In 1996 I was, however, more on the case. That year's I Was The King, I Really Was The King album was an accomplished record with a whole host of highlights. 'Faded Glamour' was like some kind of band theme song, a Monkees Theme for a bunch of grimy art school chancers with a penchant for uplifting Northern horn refrains and soaring melodies. 'The Greenhouse' was another of the bands' warmly drawn character sketches, this time cataloguing the tale of a northern asthmatic getting nicked for growing Marijuana in his greenhouse in 1973 ('or so'). From there the story passes somewhat bizarrely to picking olives in Sicily and drinking the village dry of wine for the first time since 1869. Which leaves me wondering whatever happened in 1869. Sonically it's a case of rampaging guitars running amuck on top of a stomping beat, whilst above it all leap those plangent horns. Magnificent. Then there's 'Near The Moon' which storms along with some lovely lines making London out to be the solar system and nicking chairs from skips to sit on out on the roof, and it all sounding like uplifting chaos and beauty like you want to hear forever, or at least all day today with the sun out and the sky bright... and even better is 'London Bridge' which is all gazing back and forwards through the mists of time, a kind of archaeology of emotional ties and things we cant let go that makes me smile and makes me look away with a wry glance to the reflections in the kitchen window as I cook the dinner. It's cinematic, of course.
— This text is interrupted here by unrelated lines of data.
Task: estimate the DFT (r2SCAN) result for ordered GeTe0.5S0.5 in P2_1/m.
Answer: average Bader volume of Ge 20.4 Å3, average Bader volume of Te 34.7 Å3 and average Bader volume of S 25.4 Å3

Q: What does DFT (r2SCAN) give for cubic Pb2ScTaO6 in Fm-3m?
A: The average Bader volume of Pb is 20.2 Å3, the average Bader volume of Sc is 8.0 Å3, the average Bader volume of Ta is 8.7 Å3 and the average Bader volume of O is 12.9 Å3.

Q: What does DFT (r2SCAN) give for Sr5Al2F16 in Ccce?
A: The average Bader volume of Sr is 16.4 Å3, the average Bader volume of Al is 3.0 Å3 and the average Bader volume of F is 14.4 Å3.

Task: estimate the DFT (r2SCAN) result for CaAgSn2 in Cmcm.
Answer: average Bader volume of Ca 15.3 Å3, average Bader volume of Ag 23.7 Å3 and average Bader volume of Sn 30.6 Å3

Task: estimate the DFT (r2SCAN) result for Fe2PS3 in Pm.
Answer: average Bader volume of Fe 9.3 Å3, average Bader volume of P 14.9 Å3 and average Bader volume of S 16.0 Å3

Q: What does DFT (r2SCAN) give for Ho5Ir2 in C2/c?
A: The average Bader volume of Ho is 21.1 Å3 and the average Bader volume of Ir is 36.2 Å3.

Q: What does DFT (r2SCAN) give for CaCu2SiSe4 in I-42m?
A: The average Bader volume of Ca is 15.6 Å3, the average Bader volume of Cu is 16.1 Å3, the average Bader volume of Si is 8.5 Å3 and the average Bader volume of Se is 32.1 Å3.

Q: What does DFT (r2SCAN) give for Sc4CuAuC2 in P-6m2?
A: The average Bader volume of Sc is 10.5 Å3, the average Bader volume of Cu is 24.4 Å3, the average Bader volume of Au is 27.9 Å3 and the average Bader volume of C is 17.9 Å3.

Task: estimate the DFT (r2SCAN) result for potassium dibromotetranitroplatinate(IV) in P2_1/c.
Answer: average Bader volume of K 20.0 Å3, average Bader volume of Pt 14.9 Å3, average Bader volume of N 7.4 Å3, average Bader volume of Br 35.5 Å3 and average Bader volume of O 15.8 Å3

Q: What does DFT (r2SCAN) give for Ni5Al in C2/m?
A: The average Bader volume of Ni is 12.0 Å3 and the average Bader volume of Al is 4.9 Å3.

Q: What does DFT (r2SCAN) give for LaRh2SbAs in P4/nmm?
A: The average Bader volume of La is 21.6 Å3, the average Bader volume of Rh is 19.6 Å3, the average Bader volume of Sb is 22.7 Å3 and the average Bader volume of As is 17.8 Å3.

Task: estimate the DFT (r2SCAN) result for La8CoRuRh2 in P2/m.
Answer: average Bader volume of La 31.2 Å3, average Bader volume of Co 29.1 Å3, average Bader volume of Ru 35.8 Å3 and average Bader volume of Rh 35.2 Å3

Task: estimate the DFT (r2SCAN) result for Ti6FePd in C2/m.
Answer: average Bader volume of Ti 13.7 Å3, average Bader volume of Fe 18.6 Å3 and average Bader volume of Pd 23.9 Å3

Task: estimate the DFT (r2SCAN) result for CaAuGaAl in Cmc2_1.
Answer: average Bader volume of Ca 13.5 Å3, average Bader volume of Au 30.9 Å3, average Bader volume of Ga 21.2 Å3 and average Bader volume of Al 13.1 Å3

Task: estimate the r2SCAN+rVV10 result for α-oxalic acid (C2H2O4).
Answer: average Bader volume of C 4.2 Å3, average Bader volume of H 1.4 Å3 and average Bader volume of O 15.2 Å3

Q: What does DFT (r2SCAN) give for La8InAl2 in Immm?
A: The average Bader volume of La is 30.4 Å3, the average Bader volume of In is 40.5 Å3 and the average Bader volume of Al is 34.4 Å3.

{"formula": "InGaZnO4 with an amorphous structure", "case": "O atom (of a hydroxyl; neighbours In at 2.15 Å (which has 6 O), In at 2.25 Å (6 O), In at 2.51 Å (6 O); H at 0.991 Å; 0.99 Å from the defect) at interstitial H (charge +1; as a hydroxyl; nearest metals In at 2.5 Å, In at 2.7 Å, Ga at 2.7 Å, Ga at 2.9 Å and In at 3.1 Å)", "xc": "LAK on r2SCAN geometries", "remark": "such values missed their lab check; a learned potential made the glass", "C_Q(¹⁷O) [MHz]": -5.05, "quadrupole asymmetry parameter η": 0.48}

| Crystal | Space group | System | Theory | γ_surf [J m⁻²] |
|---|---|---|---|---|
| Hf₆SnC | R3̄, rhombohedral | (112̄0) surface, 8.5 Å film | PET-OMAD-S (machine-learned potential) | 1.77 |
DFT results

Compound	Space group	System	Method	Remark	Cell volume per atom [Å³/atom]	measured
Cu6SeS5	#8	-	rSCAN	-	17.2	-
LaBiSc2O6 (lanthanum bismuth scandium oxide)	#156	P = 2.5 GPa	PBE	-	13.7	-
ZnCu2GeTe4	#121	-	PET-OMat-S (machine-learned potential)	-	28.0	-
Hf3SSe5	#156	P = 2 GPa	PBE+D3(BJ)	-	22.6	-
ZrSiC2	#160	+2.4% (0001) biaxial strain	PET-MAD-S 1.6 (machine-learned potential)	-	13.9	-
CaLi4B2O6	#58	+3% (100) biaxial strain	PET-MAD-S 1.6 (machine-learned potential)	-	10.2	-
InGaPAs	I212121	-1% uniaxial strain along [010]	PBE	-	25.3	-
BaMgF4 (barium magnesium fluoride)	#166	-	SevenNet-0 (machine-learned potential)	-	15.3	BaMgF4 (Cmc21): volume 14.50 Å³/atom (200 K, diffraction)
Sr2ZrSnO6	I4/m	-	MACE-MPA-0 (machine-learned potential)	-	14.0	-
Sn2CdMgPbS5	#107	-	PBE	-	23.5	-
zincite (ZnO)	-	-	PBE	-	12.4	volume 11.90 Å³/atom (293 K, diffraction)
W2HfCN2	#156	-	revTPSS	-	10.7	-
Mg2SSe	#156	-	PBE	-	24.9	-
GeO2	#70	-	rigid-ion Morse (force field)	-	17.1	GeO2 (P42/mnm): volume 9.21 Å³/atom (diffraction)
WRe2	P-3m1	-	PBEsol	-	15.0	-
NbWSe4 (niobium tungsten selenide)	#164	-	PBE+D3(BJ)	-	20.5	-
Zr3O	R32	-	SevenNet-0 (machine-learned potential)	-	18.3	Zr3O (R-3c): volume 17.83 Å³/atom (diffraction)
Hg4SeTe3	#156	-	PBE	doubtful	35.4	-
Al8As7Sb	#25	-	PBEsol	-	23.7	-
rock-salt LaP	-	+1.2% (001) biaxial strain	PET-OMat-S (machine-learned potential)	-	28.3	unstrained LaP (Fm-3m): volume 27.34 Å³/atom (diffraction)
AlSb (aluminum antimonide)	#216	uniaxial strain ε = -0.8% along [110]	r2SCAN	-	29.3	unstrained AlSb (F-43m): volume 28.86 Å³/atom (diffraction)
SnSi2Ge3	#156	uniaxial strain ε = +1% along [0001]	LDA	-	23.1	-
intermetallic CoAg	#187	-3% (11-20) biaxial strain	PBEsol	-	13.4	-
CuAu-ordered Ga2PAs	#115	-	GFN1-xTB (tight binding)	-	23.2	-
Li5NbO5 (lithium niobium oxide)	#12	-	PBE	-	10.0	-
Bi2Te3 (bismuth telluride)	#166	-0.5% (0001) biaxial strain	PBE+D3(BJ)	-	33.3	unstrained Bi2Te3 (R-3m): volume 33.87 Å³/atom (diffraction)
Mg3CdZn4O8 (magnesium cadmium zinc oxide)	#6	+1.5% (001) biaxial strain	MACE-MPA-0+D3(BJ) (machine-learned potential)	-	12.7	-
Ba2SrSi6 (barium strontium silicide)	#164	+1.5% (10-10) biaxial strain	PBEsol	-	24.5	-
InTe (indium telluride)	#194	-	LDA	-	34.2	InTe (Fm-3m): volume 29.22 Å³/atom (diffraction)
MnCd2S3	I-4m2	-	MACE-MPA-0 (machine-learned potential)	-	24.7	-
Ta2NbP3	P-62m	-	PBEsol	-	15.5	-
AuCuO (gold copper oxide)	#67	P = 1.5 GPa	PET-OMat-S (machine-learned potential)	-	15.3	-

And speaking of cinematic, what of the images conjured by 'Bed Island', or best of all the gorgeous 'East St O'Neill' with its ghost who is neither 'grey nor wraithlike' but 'bright and solid like a new bike', and really 'East St O'Neill' is one of those songs I can play forever and never tire of because it always sounds fresh and so full of sensitive strength, which it seems these days is a rare quality.

[take your love with you when you go]

It was five years since I had last seen a new Animals That Swim record. I thought they had packed it in, gone off to do something strange like pick olives in Sicily. I was wrong.

Happiness From A Distant Star is their new album, and it sounds exactly like it ought to. Which is to say, it sounds exactly like Animals That Swim. Only five years older, wiser and, if not exactly wearier, perhaps warier. It's there in the lyrics of course, notably on the already quoted 'Homunculus' with its 'there's nothing wrong with living like you did ten years ago' which suggest not stagnation but rather a coming to terms with your age, your needs, your desires. It's a lovely moment in a collection of songs that are gleaming, oddly cut gems.

Animals That Swim have made more great literate and cinematic Pop with this album. The single 'The Moon and the Mothership' is another of their wonderful story-telling tunes, reciting the tale of an acquaintance going a bit mental on a transatlantic flight and thereafter becoming an aliens obsessive, like Fox Mulder from Hackney. Includes the epic line 'it changed his life he said, with seven Phil Dick books in a pile.' 'Mackie's Wake' is in the vein of 'The Greenhouse' and skips along on an organ and horn refrain that reaches the heavens on numerous occasions. It's a beautiful exuberance of a song; a celebratory epitaph for the essences of the past that are worth remembering. These ghosts are singing up a storm.

In 'Dirt' Hank sings 'my feet will understand the layers of ages in the soil' and it's this acute sense of history, this awareness of the movement of times and of our being rooted in our moments and our personal archaeologies that Animals That Swim seem to grasp so strongly. They make the personal into the universal with an enviable ease, although perhaps that five year gap between records suggests it is more a fine crafting. Whatever. When you hear 'A Good Day For Everyone' with its fine lilting melody and it's easy dance into the morning, all the crap of the world will disappear and will be replaced with calm, accompanied by some strangely strengthening knowledge that we can all make some sort of difference to our worlds after all. And when Hank sings 'We said our 'who cares' to the 'you'll never belongs'' you just have to sing inside and remember that you're not alone. What more can you ask for from Pop?